My optimism wasn’t exactly boosted by the inadequacy of online Lebanese directories, or by the conversation I had with a woman at the Lebanese embassy in DC, which was about five minutes of “Oh, I see…. Is that right? …Okay, I’ll have to get back to you,” after which she never got back to me. I’d even made a point of hiding the real nature of my search, claiming that my father was looking to reconnect with one of his former LSU classmates. (I’ll leave out that detail when I recount the story to my adoptive father, a dyed-in-the-wool Ole Miss fan.) Maybe Embassy Lady didn’t buy it–which would be totally plausible since I’m an awful actor–but did she really need to lead me on?

In my head, it finally came down to this: I’ve built a great relationship with Callie and my half-sister, Tiff. We chat, we email, we exchange presents. It’s really hokey to say, but they complete me somehow. I fit that particular puzzle. So why go and flirt with disappointment by looking for a father who’s quite possibly dead? Or, if he’s not dead, he’s almost certainly got a wife and kids–what’re the odds he’d want to disrupt the life he’s built by befriending his bastard son? His gay bastard son, even? Why bring all that tsoris on myself?

Then, dumb luck. Like, Jed Clampett-shooting-at-some-food dumb luck.

Back in October, I was noodling around Facebook, looking to see if any of my offline friends had recently signed up. And as I searched for one name in particular, someone with the same name popped up–someone from Beirut. And I thought to myself, “Hmmm. This could be useful.”

So I ran a search using my father’s name: no dice. But then I searched using only his last name (which is a little unusual), and bingo! Eight people in Lebanon came up. I chose the first one on the list and wrote her a short note using the ruse I’d used before–namely, that my father was looking to re-connect with some of his college classmates, and did she perhaps know a man who shared her last name, a man named ___________? I apologized for the out-of-the-blue and vaguely creepy nature of my request and signed off, never really expecting to hear from her.

I had a reply in about 20 minutes. No, as it turned out, she didn’t know of anyone named ___________, but she had several relatives on Facebook who were really well-connected, and she suggested that I write them. She said the request wasn’t strange at all and wished me good luck. She hadn’t led me to my father, but I’d gotten my foot in the door.

It totally wasn’t what I’d expected. I’d expected her to respond like Embassy Lady, or frankly, like I would’ve myself: with loads of skepticism and more “Is that so?” In fact, if I’d been in her shoes, I don’t think I would’ve responded at all. “Just another freak,” I’d have said to myself. “Maybe even a stalker.”

I was so shocked by her generous response (it really was sincere) and so distracted by my impending trip to Italy that I couldn’t focus on following up with her relatives for while. Then finally, not long after Thanksgiving, I sent letters to the other seven folks on Facebook.
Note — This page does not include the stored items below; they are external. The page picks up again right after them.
DFT results

Compound & Symmetry & Case & Method & Remark & Result & lab value \\
\hline
MgCd$_4$Zn$_2$Te$_7$ & Imm2 & Mg$_\text{Zn}^{0}$ (site 1 of 2), 28-atom cell, from the pure elements & MACE-MPA-0 (machine-learned potential) & - & defect formation energy -0.8 eV & - \\
Sc$_4$CuAg$_3$O$_8$ & Imm2 & - & DFT-r2SCAN & - & harmonic average of the effective mass of holes over crystal directions 1.717 m0; ScCuO$_2$–ScAgO$_2$ mixing energy (P63/mmc endmembers as reference) 7.235 meV per atom & - \\
TaTi$_3$Mo$_2$Pt$_2$ & I4mm & - & EAM (force field) & - & volume per atom 17 Å³/atom & - \\
AgGa$_2$S$_3$I & P1 & Vac$_\text{I}^{0}$, 35-atom cell & DFT-PBEsol & - & total spin moment per cell 1 Bohr magnetons; largest local spin magnetic moment μ$_{spin}$ 0.158 Bohr magnetons & - \\
MgCuP (10-10) surface & P-62m & 16.3 Å film & DFT-HSE06 & doubtful & calculated E$_g$ (direct) 0.387 eV & - \\
HfZr3Bi4 & Pmmn & - & rVV10 & - & average DOS within approximately ±0.4 eV of the Fermi level 0.605 states/eV per atom & - \\
Au$_7$Ag$_2$ & P-31m & Cd$_\text{Au}$ (next to 6 Ag and 6 Au), 1 in 21 & DFT-PBEsol & doubtful & substitution energy -0.2 eV & - \\
TiPdIn (10-10) surface & P-62m & 4.4 Å film & PBEsol+DMFT & - & largest lasting magnetic moment of any d shell in the paramagnetic regime 0.557 Bohr magnetons; max. instantaneous d moment 1.741 Bohr magnetons; quasiparticle mass enhancement 1.424 & - \\
Cr$_2$Pt$_6$B & Fm-3m & - & DFT-PBEsol & - & heat of formation -0.2 eV/atom & - \\
Li2TaBiO6 & R3 & Hf substituting for Ta, 1 in 7 & DFT-PBEsol & doubtful: the moment doesn't fit the electron count, so bands are partly filled on this k-mesh & calculated largest gap near E$_F$ 1.688 eV; calculated energy of the lowest unoccupied state relative to the highest occupied state 0.000 eV & - \\
A15 Cr$_3$Si & - & Cd$_\text{Cr}$, 1 in 24 & rMS-RPBEl & - & average DOS within approximately ±0.4 eV of the Fermi level 0.729 states/eV per atom & - \\
LaTlSeTe & R3m & - & M06-HF & - & calculated largest gap near E$_F$ 6.388 eV; calculated energy of the lowest unoccupied state relative to the highest occupied state 6.388 eV & - \\
W3Rh5 & Amm2 & neutral Rh vacancy (site 2 of 3), 32-atom cell, W-rich & DFT-r2SCAN & - & defect formation energy 2.6 eV & - \\
Y$_4$Sb$_3$S & Cmmm & Y$_\text{i}^{0}$, 32-atom cell, from the pure elements & optB88-vdW & doubtful: it includes the strain energy of another functional's geometry & defect formation energy 3.2 eV & - \\
ZrPd$_2$In (110) surface & P4/mmm & 9.6 Å film & vdW-DF3-opt2 & - & average DOS within approximately ±0.2 eV of the Fermi level 0.683 states/eV per atom & - \\
Rb$_2$YScSe$_4$ & P2/m & - & sX-LDA & - & calculated largest gap near E$_F$ 2.223 eV; calculated energy of the lowest unoccupied state relative to the highest occupied state 2.223 eV & - \\
Y$_6$In$_5$Ga & Cmmm & - & HSEsol & - & average DOS within approximately ±0.4 eV of the Fermi level 0.446 states/eV per atom & - \\
In$_3$BiTe$_4$ & I4/mmm & - & PET-MAD-S 1.6 (machine-learned potential) & - & single-crystal elastic constant C44 9.35 GPa; Poisson's ratio (Voigt–Reuss–Hill average) 0.325; longitudinal sound velocity v$_l$ (polycrystalline) 2.898 km s⁻¹; S-wave velocity of the polycrystalline material 1.476 km s⁻¹; Debye temperature Θ$_D$ from the average sound velocity 155.6 K & - \\
Pb$_3$SnSe$_3$Te (110) surface & P4mm & 15.7 Å film & DFT-r2SCAN & - & surface energy σ 0.2 J/m^2 & - \\
RuSn$_4$ & Ccce & - & DFT-PBEsol & - & unit cell dimension a 6.234 Å; b-axis length 11.79 Å; c lattice constant 6.183 Å; density 8.418 g cm⁻³; ⟨d$_{NN}$⟩ 2.725 Å; minimum interatomic distance 2.725 Å & - \\
IrIn3 & P42/mnm & - & DFT-PBEsol & - & average DOS within approximately ±0.4 eV of the Fermi level 0.311 states/eV per atom & - \\
PbFAt & P4/nmm & - & r2SCAN+rVV10 & - & harmonic average of the effective mass of holes over crystal directions 0.700 m0 & - \\
α-NiMoO$_4$ & C2/m & Ti$_\text{Mo}$ (site 1 of 2), 1 in 4 & HSEsol & - & calculated largest gap near E$_F$ 1.889 eV; calculated energy of the lowest unoccupied state relative to the highest occupied state 1.889 eV; total spin moment per cell 6 Bohr magnetons; largest local spin magnetic moment μ$_{spin}$ 1.718 Bohr magnetons & undoped NiMoO4 (C2/m): optical gap 2.81 eV (powder, UV-Vis diffuse reflectance) \\
monoclinic ZnWO$_4$ & - & Hf$_\text{W}$, 1 in 4 & DFT-PBEsol & - & calculated largest gap near E$_F$ 3.005 eV; calculated energy of the lowest unoccupied state relative to the highest occupied state 0.000 eV & - \\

All responded within 24 hours, and six responded favorably. (One was a total dick, though, just like I’d have been. What would’ve happened if I’d written him first? More dumb luck on my part, I guess.) Each said they’d be happy to ask around, but they needed more info–most importantly, was he from the north or the south, and was he Christian or Muslim? Unfortunately, I didn’t have any more details to give them. Again, pessimism set in.

Then something strange and magnificent happened: the next morning, over the course of one cup of coffee, two of the people wrote to say that they’d asked around, and that their relatives remembered a man by the name of _____________ who’d left Lebanon years ago and moved to the US. One of them had gone a step further and looked him up for me. He sent me a link, and with one click, I was staring a listing for my father on YellowPages.com. The name was spelled differently than the one I’d been circulating, but surely it was him, right?